NFL Network’s Steve Wyche explained on Monday during an interview on NFL.com the benefits of having an NFL HBCU Combine, citing that many black college prospects are often overlooked.
“Let’s talk about the combine that the NFL is staging for the players of historically black colleges and universities, [it] will probably be between 40 to 50 players,” Wyche said.
He continued, “They’re still compiling a list of players who will be invited to this event right now. But this is for a group of players who weren’t invited to the scouting combine or to the Senior Bowl or East-West Shrine Game.”
He went on to say that what’s interesting about the matters is the fact that the NFL plucks a lot of players from HBCUs and another fact that, historically, there are 30 players in the NFL Hall of Fame.

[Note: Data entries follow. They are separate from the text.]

Relaxed surfaces of Si2O3Te (P21)

Miller indices refer to the conventional cell with roughly a = 6.2 Å, b = 6.9 Å, c = 5.0 Å, beta = 91.0°. A slab's termination, or an adsorbate's site, needn't be the most stable one. Unless it was free, the lattice is the bulk crystal's, which may come from another functional.

A (11-1) slab (48 O, 32 Si and 16 Te atoms), relaxed in r2SCAN+rVV10 with the first 32 atoms held:
96
Lattice="8.7745 0 0 -3.0598 14.8295 0 0 0 28.6064" pbc="T T F"
O 1.362 0.024 12.253
Si 5.12 0.265 12.341
O 4.219 7.439 12.253
Si -0.797 7.68 12.341
O 1.572 5.089 13.041
O 4.43 12.504 13.041
O 6.685 7.133 13.151
O 0.768 14.547 13.151
Si 2.307 0.143 13.555
Si 5.164 7.558 13.555
Te 6.974 0.862 13.899
Te 1.057 8.277 13.899
O -0.457 3.921 14.206
O 2.401 11.336 14.206
Si 1.127 4.215 14.33
Si 3.984 11.63 14.33
Te 2.684 2.303 14.707
O 4.659 6.482 14.662
Te 5.542 9.718 14.707
O -1.258 13.896 14.662
Si 7.082 3.127 14.899
O 5.799 4.104 14.937
Si 1.165 10.541 14.899
O -0.118 11.519 14.937
O 1.414 5.138 15.638
O 4.271 12.553 15.638
Si 5.172 5.38 15.726
Si -0.746 12.794 15.726
O 7.541 2.789 16.425
O 1.624 10.203 16.425
O 3.879 4.832 16.535
O -2.038 12.247 16.535
Te 5.501 0.291 6.042
Te 5.364 13.037 7.08
O 2.346 0.59 7.408
Si 3.917 0.989 7.546
O 7.544 3.626 7.775
O 0.988 11.487 7.761
O 4.935 9.663 7.921
O 2.407 9.056 8.164
Si 5.877 10.95 8.164
Si 1.068 0.098 8.265
O -0.105 1.143 8.352
Si 1.358 10.261 8.583
O 4.08 1.95 8.833
Si 7.883 2.564 8.814
Si 3.82 9.021 8.942
O 0.227 9.475 9.462
O -2.134 10.667 9.522
O 4.213 7.631 9.625
O 6.629 1.897 9.705
O -1.393 14.377 9.658
Si 5.117 2.328 10.049
Si -0.916 10.063 10.435
Te 0.865 3.104 10.654
Te 5.548 4.699 10.841
O 2.327 6.246 10.816
Te 3.042 10.605 10.786
O 5.337 13.363 10.8
Si 3.899 6.581 10.883
Si -1.87 13.751 11.07
O 4.621 1.386 11.296
O -1.4 8.812 11.331
Si 1.106 5.388 11.494
O -0.148 6.443 11.531
Si 4.001 12.84 11.527
O 2.757 13.859 11.506
Te -0.278 11.977 11.796
Si 2.344 5.157 16.967
Si 5.206 12.627 16.958
Te 7.03 5.911 17.35
O -0.605 9.07 17.29
O 5.271 1.723 17.369
Te 1.072 13.458 17.407
O 2.329 1.423 17.478
Si 6.876 1.888 17.627
Si 0.978 9.263 17.601
Si 3.883 1.076 17.972
O 5.558 8.974 17.979
O 4.781 11.498 18.037
O 2.013 4.009 18.063
Si 7.015 8.255 18.141
Te 2.234 7.224 18.345
Te 4.988 14.635 18.369
Si 2.129 2.521 18.704
Si 5.041 10.184 18.936
O 7.154 2.692 19.014
O 1.113 10.14 18.978
O 3.581 2.007 19.345
O 3.581 9.893 19.586
O 0.869 2.423 19.695
O -1.36 8.345 19.72
Si 2.241 10.709 19.977
Si -0.549 3.15 20.187
Te -1.908 10.063 20.639
Te 2.032 12.238 21.655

And even now there are many talented players coming out of these institutions that are getting a some playing time on pro football teams like South Carolina State’s Darius Leonard of the Colts and Bears running back Tarik Cohen who was a star at NCAT.
“I spoke to some people organizing this, saying, “Why is this necessary?” Wyche said.
“And they said the key here is there are so many layers from HBCU schools, which is mainly FCS and Division II schools, that aren’t probably scouted,” he continued. “So this is just another opportunity for scouts to get eyes on players like Tennessee State’s wide receiver Chris Rowland — one of the most dynamic players in college football, who got to play in the NFLPA Collegiate Bowl but was not invited to the combine to get eyes on him.”
Chris Rowland, of course has won a lot of post-season awards last year.
“The league is trying to do something again to give everybody the opportunity to get properly evaluated and properly scouted,” Wyche said.
He also noted that the day after the NFL HBCU Combine, which takes place on March 28, there’s also a combine for international players so that scouts can get some eyes on them as well.